Sunday, September 28, 2008

Reasons My Boys Amaze Me

I've said it before, and I'll say it again. I absolutely adore my children. They fascinate me, they humble me and they are an endless source of joy and amusement. Yet while I am amazingly self-confident is so many areas of my life, I have a sad tendency to doubt my parenting. I often lay awake at night, wondering if some decision I've made will help them succeed in life, or hinder them so badly that they will go through life with no more ambition or drive than a slug.

I believe that God sees this going on in my house. I also believe that since He knows when I need it most, He takes pleasure in the way He chooses to reassure me that I'm doing an okay job with my boys.

Every night when I get home from work, despite the fact that it's almost 8 o'clock and they've had to deal with their own homework and the largest part of their day without me and are getting ready to wind down and go to bed in roughly an hour.....

~~Bug will, without fail, stop whatever he's doing to come meet me in the hall, say Mommy! in that way he has with a super-huge smile on his face, give me the biggest hug possible, and ask how my day went. (For the record, this is the ONLY time that boy still calls me Mommy. Maybe he knows I still need that one, sometimes?)

~~Jock, even though being the overly-cool teenager that he is means he has to wait until both his brother and his father are otherwise distracted by the Brain Sucking Device with all the pretty pictures flashing across it in the living room, will --EVERY NIGHT-- come into the kitchen, hop up on the counter, and ask how work went that day. And then proceeds to tell me about his day while I make dinner. (And to some that might sound a mite selfish... telling me about his day. To those people, I will remind you that I need that from him. Every day it feels like a part of me withers away a little more, because he's growing up so damn fast that I can't keep up, and I desperately want to remain an important part of his life.)

~~Bug will often come in and lay on my bed helping me to sort socks on the weekends while I'm doing laundry. And while we're matching up everyone's socks, he just talks. And talks. And talks. But the best part of all his talking is the fact that he will throw in at least five random I Love You's in that twenty minute time period.

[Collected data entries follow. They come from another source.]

Calculated properties

| formula | symmetry | method | result |
|---|---|---|---|
| La3Ni2Zn2 | No. 12 | r2SCAN | resistivity times mean free path along worst axis 21.6 ×10⁻¹⁶ Ω m² |
| BaCuAmS3 | No. 63 | r2SCAN | resistivity times mean free path along worst axis 418 ×10⁻¹⁶ Ω m²; spin polarisation of current 100 % |
| Y2IrB10 | No. 55 | r2SCAN | resistivity times mean free path along worst axis 31.0 ×10⁻¹⁶ Ω m² |
| Ba2Pd6GaP | No. 166 | r2SCAN | resistivity times mean free path along worst axis 249 ×10⁻¹⁶ Ω m² |
| Sr2RhCu3Sb4 | No. 115 | r2SCAN | resistivity times mean free path along worst axis 50.8 ×10⁻¹⁶ Ω m² |
| Hf3Ti2Sn | No. 65 | r2SCAN | resistivity times mean free path along worst axis 64.7 ×10⁻¹⁶ Ω m² |
| Zr2Fe3Ga4 | Fmmm | r2SCAN | resistivity times mean free path along worst axis 29.9 ×10⁻¹⁶ Ω m²; spin polarisation of current 45 % |
| HfZr2NiAg2Al3 | Amm2 | r2SCAN | resistivity times mean free path along worst axis 54.7 ×10⁻¹⁶ Ω m² |
| Sr2Ca5Sn3N2 | Cmmm | r2SCAN | resistivity times mean free path along worst axis 551 ×10⁻¹⁶ Ω m² |
| PdAu15 | P-6m2 | r2SCAN | resistivity times mean free path along worst axis 10.3 ×10⁻¹⁶ Ω m² |
| PrCo2Ga | No. 10 | r2SCAN | resistivity times mean free path along worst axis 29.0 ×10⁻¹⁶ Ω m²; spin polarisation of current 36 % |
| Ir5Zn2GaB2 | No. 127 | r2SCAN | resistivity times mean free path along worst axis 25.9 ×10⁻¹⁶ Ω m² |
| RhHf2N2 | No. 139 | r2SCAN | resistivity times mean free path along worst axis 66.0 ×10⁻¹⁶ Ω m² |
| La4P2SeBr | No. 10 | r2SCAN+rVV10 | resistivity times mean free path along worst axis 39.9 ×10⁻¹⁶ Ω m² |
| Pd3InSb8 | No. 148 | r2SCAN+rVV10 | resistivity times mean free path along worst axis 19.3 ×10⁻¹⁶ Ω m² |
| YRh3Si7 | No. 167 | r2SCAN | resistivity times mean free path along worst axis 156 ×10⁻¹⁶ Ω m² |
| Ba5LaS6 | C2/m | r2SCAN+rVV10 | resistivity times mean free path along worst axis 54.3 ×10⁻¹⁶ Ω m² |
| Pt12ZnSn3 | No. 123 | r2SCAN | resistivity times mean free path along worst axis 62.3 ×10⁻¹⁶ Ω m² |
| Ba2Mg15In2 | R-3m | r2SCAN | resistivity times mean free path along worst axis 35.8 ×10⁻¹⁶ Ω m² |
| Sc4RhZn3 | No. 47 | r2SCAN | resistivity times mean free path along worst axis 15.5 ×10⁻¹⁶ Ω m² |
| SrCo2Al9 | No. 141 | r2SCAN | resistivity times mean free path along worst axis 46.6 ×10⁻¹⁶ Ω m² |
| TaNiS5 | No. 63 | r2SCAN+rVV10 | resistivity times mean free path along worst axis 274 ×10⁻¹⁶ Ω m² |
| Sc6HfZr3 | P21/m | r2SCAN | resistivity times mean free path along worst axis 70.3 ×10⁻¹⁶ Ω m²; spin polarisation of current -5 % |
| MnNi3Ga2 | No. 123 | r2SCAN | resistivity times mean free path along worst axis 32.4 ×10⁻¹⁶ Ω m² |
| In2Sn2Bi | No. 164 | r2SCAN+rVV10 | resistivity times mean free path along worst axis 11.3 ×10⁻¹⁶ Ω m² |
| Ca2InN | No. 166 | r2SCAN | resistivity times mean free path along worst axis 277 ×10⁻¹⁶ Ω m² |
| Mg8Au | No. 139 | r2SCAN | resistivity times mean free path along worst axis 12.7 ×10⁻¹⁶ Ω m² |
| Fe6NiIr | No. 65 | r2SCAN | resistivity times mean free path along worst axis 17.0 ×10⁻¹⁶ Ω m²; spin polarisation of current 84 % |
| SrCa2ScSe4 | No. 10 | r2SCAN+rVV10 | resistivity times mean free path along worst axis 34.6 ×10⁻¹⁶ Ω m² |
| SrPt3P | No. 63 | r2SCAN | resistivity times mean free path along worst axis 32.8 ×10⁻¹⁶ Ω m² |
| Zr5Ni4P4 | No. 87 | r2SCAN | resistivity times mean free path along worst axis 22.8 ×10⁻¹⁶ Ω m² |
| LaMg2AuGa | I4mm | r2SCAN | resistivity times mean free path along worst axis 15.8 ×10⁻¹⁶ Ω m² |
Computed values

Within PBE, CdPbSSe in P6_3mc, no. 186 is found to have a lowest zone-centre optic mode frequency (negative when imaginary) of 11.62 cm⁻¹. Within PET-OMat-S (machine-learned potential), NiCo5Fe6 in Cmmm, no. 65 is found to have a lowest zone-centre optic mode frequency (negative when imaginary) of 69.45 cm⁻¹. GaCo2As in P2_1, no. 4 was studied in SevenNet-l3i5 (machine-learned potential), where its lowest zone-centre optic mode frequency (negative when imaginary) equals 104.1 cm⁻¹. Within PBE, Zn2Hg3SeTe4 in Cm, no. 8 is found to have a lowest zone-centre optic mode frequency (negative when imaginary) of 21.74 cm⁻¹. Hf3Zr2S9Se in Cm was studied in PET-OMat-S+D3(BJ) (machine-learned potential), where its lowest zone-centre optic mode frequency (negative when imaginary) equals 35.07 cm⁻¹. Within PET-OMAD-S (machine-learned potential), Zn4CdS5 in I-4m2, no. 119 is found to have a lowest zone-centre optic mode frequency (negative when imaginary) of 51.68 cm⁻¹. Bi2Sb2SeTe5 in Cm, no. 8 was studied in SevenNet-l3i5+D3(BJ) (machine-learned potential), where its lowest zone-centre optic mode frequency (negative when imaginary) equals 32.17 cm⁻¹. Within PBEsol+D3, BiSbSe3 in R3m, no. 160 is found to have a lowest zone-centre optic mode frequency (negative when imaginary) of 54.19 cm⁻¹. Ga5As4Sb in R3m, no. 160 was studied in PET-MAD-S 1.6+D3(BJ) (machine-learned potential), where its lowest zone-centre optic mode frequency (negative when imaginary) equals 40.63 cm⁻¹. PdNi in Pmmn was studied in SevenNet-0 (machine-learned potential), where its lowest zone-centre optic mode frequency (negative when imaginary) equals 90.90 cm⁻¹. Within r²SCAN, NbScC2 in R-3m, no. 166 is found to have a lowest zone-centre optic mode frequency (negative when imaginary) of 186.3 cm⁻¹. Within LDA, ScNaSTe in R3m, no. 160 (remark: doubtful) is found to have a lowest zone-centre optic mode frequency (negative when imaginary) of 122.1 cm⁻¹.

~~Jock spent a solid hour in his bathroom today. With the door shut and the radio blaring, I'll admit I started worrying after about 15 minutes. Especially as I didn't hear the shower running. (Those of you with teenage boys know that you don't question a thirty minute shower. Some things are just better left unconfirmed. Trust me on this.) I called through the door to check on him, and when reassured he was fine, I went on about my housekeeping fun. He eventually came out, and I forgot about the entire thing. Until about thirty minutes ago when I went in there. Expecting to find the room in its usual condition -- towels on the floor and on the rack, toothpaste in the sink, the toilet seat (and on the underside of it.....remember--BOYS) in a condition best left undescribed -- I was shocked and amazed to see everything shining and smelling like disinfectant. He had cleaned the entire bathroom himself, without being sent back in at least three times to "do it right".

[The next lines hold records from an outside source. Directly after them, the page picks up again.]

r2SCAN meta-GGA run on In2PdIr in Fm-3m finished: R(450 nm) = 33 %, R(550 nm) = 47 %, R(633 nm) = 51 %, R(650 nm) = 51 %
r2SCAN+rVV10 run on C17H17ClO4 in P-1 finished: hole effective mass mh* at 4° from [010] = 6.1 mₑ
r2SCAN meta-GGA run on Ga5Cu2La in Immm finished: absorptive part of the interband relative permittivity at 3 eV = 17, absorptive part of the interband relative permittivity at 5 eV = 7.3
r2SCAN meta-GGA run on Ca3(PO4)2 in Amm2 finished: hole effective mass along b = 1.4 mₑ, hole effective mass along [001] = 2.9 mₑ, hole mass along the a-axis = 39 mₑ
r2SCAN meta-GGA run on Y6O5F8 in P21/c finished: shortest Y–O distance = 2.15 Å, shortest Y–F distance = 2.23 Å
r2SCAN+rVV10 run on IrRhBaSb2 in I-4m2 finished: average atomic basin volume of barium from Bader analysis = 27.4 Å³, average atomic basin volume of rhodium from Bader analysis = 19.6 Å³, average atomic basin volume of iridium from Bader analysis = 23.2 Å³, average atomic basin volume of antimony from Bader analysis = 26.2 Å³
r2SCAN meta-GGA run on AuPt3Ca4 in P4/mmm finished: shortest Ca–Pt distance = 3.00 Å, shortest Ca–Au distance = 3.07 Å
r2SCAN+rVV10 run on Cs3Sn2Br7 in I4/mmm finished: band center ε_4p − E_VBM of occupied Br states = -3.46 eV
r2SCAN meta-GGA run on InPO4 in I-4 finished: cell volume per atom = 17.3 Å3/atom [experimental value: InPO4 (Cmcm): volume = 11.75 Å³/atom (diffraction)]
r2SCAN+rVV10 run on La6Sb3Te2Se in C2/m finished: electronic density of states at the Fermi level N(EF) = 0.41 per eV per atom
r2SCAN meta-GGA run on CuLi2NaS2 in Ibam finished: me* along a = 0.41 mₑ, c-axis electron effective mass = 0.49 mₑ, me*[010] = 0.51 mₑ
r2SCAN meta-GGA run on Al17O21N3 in P1 finished: elastic constant C45 = 2.9 GPa, elastic constant C46 = 1.3 GPa, elastic constant C56 = -6.1 GPa
r2SCAN meta-GGA run on AgPO3 in P21/c finished: average atomic basin volume of silver from Bader analysis = 19.2 Å³, average atomic basin volume of phosphorus from Bader analysis = 2.9 Å³, average atomic basin volume of oxygen from Bader analysis = 14.5 Å³
r2SCAN meta-GGA run on LiBa2GaO4 in P21/m finished: Bader partial charge averaged over Li sites = 0.89 e, Bader partial charge averaged over Ba sites = 1.54 e, Bader partial charge averaged over Ga sites = 1.80 e, Bader partial charge averaged over O sites = -1.44 e
r2SCAN meta-GGA run on RhCoSrGe2 in I-4m2 finished: cell volume per atom = 18.4 Å3/atom
r2SCAN meta-GGA run on Tm2HoDyN4 in P2/m finished: n-type DOS effective mass = 0.56 mₑ, NC (300 K) = 1e+19 cm⁻³, energy distance from the lowest conduction band to the next = 0.00 eV, hole effective mass = 0.47 mₑ, effective hole mass for density of states calculations = 1.1 mₑ, effective density of states at the valence band edge at room temperature = 2.9e+19 cm⁻³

Nights like this give me hope that I'm raising good boys into good men. Men who will always greet the important people in their lives with enthusiasm. Men who will remember to show interest in the lives of those important to them. Men who will openly share important parts of their lives with those they love.

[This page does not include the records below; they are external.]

formula, symmetry, system, theory, remark, result
cyclo[C(CHC)CH(O)CHCHCHCH]_ads → cyclo[C(CHC)CH(O)CCHCHCH]_ads + H_ads at the ruthenium (10-15) surface, -, -, optB88-vdW//rev-vdW-DF2, not checked against measurements, "reaction energy E_rxn, non-interacting separate adsorbates 0.52 eV"
TiSi2, Fddd, "free-standing 0.57 nm diameter [010] nanowire, with a the shortest axis and c the longest, 15 atoms per repeat, as Ti5Si10", PBEsol on rescaled r²SCAN geometries, this method missed its lab check on elements' work functions; partly reconstructed from the ideal cut; counted from a Fermi level inside its gap, workfunction ϕ 4.44 eV
O interstitial near the amorphous Al₂O₃/amorphous InGaZnO₄ interface, -, "interface 2, depth 5.0 Å into a-Al₂O₃, CN(Al) = 2 and CN(O) = 1 for charge 0, CN(Al) = 3 for charge -2", TASK, one site in one model; the same calculation in HSE06 missed its lab check, 0/-2 CTL referenced to the VBM of amorphous InGaZnO₄ 1.01 eV
InGaZnO₄ in the amorphous phase, -, "O atom (neighbours Ga at 1.90 Å (which has 4 O), Zn at 2.05 Å (4 O), In at 2.16 Å (5 O), In at 2.30 Å (6 O)), quenched, defect-free, sample ID 3, 1 eV broadening applied, energy calibrant: measured ZnO peak", r²SCAN with half a core hole, not checked against measurements; a learned potential made the glass, "σ_peak (O K-edge absorption, 1st of 3 peaks) 1.36 Mb; σ_peak (O K-edge, 2nd of 3 peaks) 0.96 Mb; σ_abs at the 3rd of 3 O K-edge peaks 0.45 Mb"
hexagonal cadmium selenide, P6₃mc, "glide on (11-22) with slip vector 1/3[-1-123], d = 1.39 Å between the atomic planes on either side of the cut", r2SCAN meta-GGA, not checked against measurements, "unstable SFE with both in-plane and out-of-plane relaxation 779 mJ/m²; fractional slip displacement at the energy maximum, with lateral as well as normal relaxation 0.73"
the reaction C2H4* + O* → CH2CH* + OH* on Ir(211), -, -, rev-vdW-DF2, this method missed its lab check, Ea relative to separately adsorbed reactants 1.71 eV
4H-SiC, P63mc, "C on Si's site next to O on C's site, 4H polytype, charge 0, Cs symmetry, atom: the defect's C, with 3 C as neighbours", HSE06 at r²SCAN's lattice, -, "ωE (stiffest axis, all other atoms clamped) 787 cm⁻¹"
"tricarbonyl(1,3-cyclohexadiene)ruthenium adsorbed on diamond(100)-(2×1), with one H on each dimer atom", -, "coverage 0.99 per nm², intact", RPBE-D3//r²SCAN+rVV10, not checked against measurements, E_ads (negative for stable adsorption) -0.50 eV
amorphous TiO2 with 4.1 OH per nm², -, "reaction [C5H5N]H* + Hf(NMe2)4 → [C5H5N]Hf(NMe2)3* + HNMe2 (Hf(NMe2)4 = tetrakis(dimethylamido)hafnium) at a full inhibitor layer of pyridine (bound by pyridine + H* → C5H6N*; 1.4 per nm²), 1.46 nm² cell, gas at 10 Pa", transition-state theory on rev-vdW-DF2//r²SCAN+rVV10, "not checked against measurements; a lower path may exist; from a constrained structure, not a true saddle; one patch of a glass that a learned potential made; the reference layer relaxed to a lower form; the top may be a constrained point on the way into the layer; with estimated vibrations", "base-10 logarithm of the per-site net rate in s⁻¹ at 150 °C, assuming no competing reactions 2.1; base-10 logarithm of the per-site net rate in s⁻¹ at 250 °C, assuming no competing reactions 1.1; base-10 logarithm of the per-site net rate in s⁻¹ at 350 °C, assuming no competing reactions 0.4"
α-quartz silica, -, "F interstitial, charge -1, atom: O with 2 Si at 1.58 to 1.73 Å, 3.4 Å from the defect", r²SCAN ΔSCF, such values missed their lab check, "O 1s core-electron binding energy shift (ΔCEBE) relative to the pristine lattice -2.30 eV; initial-state component of the oxygen 1s XPS chemical shift, referenced to the defect-free host -2.14 eV; final-state relaxation contribution to the O 1s BE shift from the perfect-lattice value -0.16 eV"
amorphous HfO2 with 6.7 OH per nm², -, "Cl atom (bonded to Mo) of intact adsorbed MoO2Cl2, coverage 0.84 per nm²", PBEsol ΔSCF on r²SCAN+rVV10 geometries, "not checked against measurements; one small patch, and a learned potential made the glass", Cl 2p3/2 BE shift (reference: Cl attached to Mo in MoO₂Cl₂ vapor) -2.98 eV
reaction Al(C2H5)2(Cp)* → Al(C2H5)(Cp)* + C2H5* on Al/Ir-terminated IrAl(110), -, -, rev-vdW-DF2, this method puts whole depositions too far uphill, "reaction energy E_rxn, non-interacting separate adsorbates -0.32 eV"
reaction SiCl4* → SiCl3* + Cl* on Si-terminated tetragonal MoSi2(112) precovered with 3.2 CH per nm², -, supercell area of 1.24 nm², RPBE//rev-vdW-DF2, the saddle is mainly another motion than the bond's breaking, "activation energy of the reverse reaction from the separately adsorbed products 2.26 eV; ETS − E(gas-phase reactant) 0.83 eV; transition-state destabilisation relative to the clean surface, both energies referenced to the gas (positive = less stable) -0.53 eV"
reaction TaBr5(g) + 9 SiH3Cl(g) → TaSi2(s) + 5/2 SiBr2(g) + 9/2 SiCl2(g) + 27/2 H2(g), -, -, r²SCAN+rVV10//rev-vdW-DF2, "this method missed its lab check, putting depositions too far uphill", "electronic energy change of the reaction, ΔE 9.98 eV; ΔG_rxn (200 °C, each gas at 1 bar) 3.01 eV; ΔG_rxn (300 °C, each gas at 1 bar) 1.73 eV; ΔG_rxn (400 °C, each gas at 1 bar) 0.42 eV"
chlorine substituting for oxygen in amorphous indium gallium oxide with In:Ga = 3:1, -, "O site, pre-defect bonds 1.81/1.99 Å to Ga and 2.10 Å to In, EF = EC, vs. ½Cl₂ and ½O₂", HSE06 hybrid DFT, "a learned potential made the glass; not checked against measurements; one site in one model; the ion has left its site, so it's more like an interstitial near a neutral vacancy", energy required to form the defect in charge state -1 3.17 eV
gas-phase reaction WBr6 + H2 → WHBr5 + HBr, -, -, PBE0-D3(BJ)//ωB97M-V, not checked against measurements, "HTS − ΣH(separated reactants) at 298 K, one step 87.3 kJ mol⁻¹"
"*N₂H₄ → *NH₂NH + *H on CH₂CHCH₂*-precovered Rh(111), 2.0 CH₂CHCH₂* nm⁻²", -, supercell area of 1.01 nm², RPBE//rev-vdW-DF2, -, "activation energy from the adsorbed reactant 0.95 eV; activation energy of the reverse reaction from the separately adsorbed products 1.09 eV; transition-state destabilisation relative to the clean surface, both energies referenced to the gas (positive = less stable) 0.27 eV"
Al(CH₃)Cl* → Al(CH₃)* + Cl* on the Al-terminated θ-CuAl₂(001) surface, -, -, rev-vdW-DF2, this method puts whole depositions too far uphill, "reaction energy E_rxn, non-interacting separate adsorbates 0.26 eV"
W in place of one Al atom in the top plane of the Al/Ru-terminated RuAl(110) surface, -, -, BEEF-vdW on rescaled rev-vdW-DF2 geometries, the same calculation in rev-vdW-DF2 missed its lab check on pure metals, "E_sub (W replacing Al, solid W and Al as references) 1.08 eV; ΔE_seg (this site minus the equivalent site at 4.2 Å depth) 0.69 eV"
reaction 7/3 Al(CH3)3(g) + TiF4(g) → TiAl(s) + 4/3 AlF3(g) + 7/2 C2H6(g), -, -, optB88-vdW//rev-vdW-DF2, "this method missed its lab check, putting depositions too far uphill", "electronic energy change of the reaction, ΔE -2.03 eV; ΔG_rxn (200 °C, each gas at 1 bar) -1.89 eV; ΔG_rxn (300 °C, each gas at 1 bar) -1.91 eV; ΔG_rxn (400 °C, each gas at 1 bar) -1.92 eV"
Σ37 (743)[-111] symmetric tilt grain boundary in bcc Nb, -, -, LAK + Landauer transport, the same calculation in r2SCAN missed its lab check; may depend on the cell's size, resistance-area product 0.577 fΩ m²; mean electron reflection probability 51.7 %; G/A (Landauer) 0.8961 ×10¹⁵ S/m²
the reaction CH3C(CH)CH2* → CH3C(CH)CH* + H* on Mo(110), -, -, RPBE//rev-vdW-DF2, -, activation energy from the adsorbed reactant 0.40 eV
"Pca2₁ HfO₂:N (3.12% anion-site substitution, 1.56% of O sites vacant for charge compensation)", -, "stress-free Hf₃₂O₆₁N₂ supercell, uniform ferroelectric switching through the tetragonal phase", r2SCAN meta-GGA, the same calculation in r2SCAN+rVV10 missed its lab check; real films switch at far lower fields, "intrinsic coercive field from the maximum slope of the switching path, forward 17.4 MV/cm; backward intrinsic coercive field (maximum-slope estimate from the switching path) 13.6 MV/cm"
aqueous cleavage of the Si-O bond of Si(CH3)3-OSi(OH)3 (a cluster model of a silylated oxide or low-k film) by acid hydrolysis with H3O⁺, -, "3 extra explicit H2O, [etchant] = 1 M, direct route, no adduct", DLPNO-CCSD(T)/CBS//B3LYP-D4 plus ωB97M-V/SMD solvation, "this method missed its lab check; probably too high, as the hydronium must stay beside the bond", "G_rel of the reactant complex (RC) at 25 °C, with the infinitely separated reactants set to zero 30.2 kJ mol⁻¹; Gibbs energy of the transition state relative to the separated reactants (Si-O forms, Si-O breaks and H transfer, 25 °C) 100.8 kJ/mol; relative Gibbs energy of the post-reaction complex (25 °C, separated reactants as zero) 49.8 kJ mol⁻¹"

And perhaps most importantly, men who will always be able to clean up after themselves in the bathroom.

4 comments:

Burgh Baby said...

You do good work, Mom. No doubt about it.

Karen said...

I've been watching you closely, and you've officially passed the test. I will be sending my boys to your camp next summer.

Kidzmama said...

I think it's very normal to doubt your parenting skills. If you didn't I'd kinda worry. You simply can't be doing everything right, just the important parts.

I just love when my kids and I get one on one time too. With four of them it's really tough sometimes. Clever likes to sit on our bed and chat while I iron. She also likes the quiet at the end of the day and sits in her bed and chats with me after all the other kids have gone to sleep. Funny likes to chat when it's just me and him in the car together.

They are the times to remember cause they will not last forever.

Flea said...

You're doing the best job ever! I don't know what impresses me more - that your teen still tells you all about his day, or that he cleaned the bathroom so well and spontaneously! Great job, SM! So much to be glad for and proud of.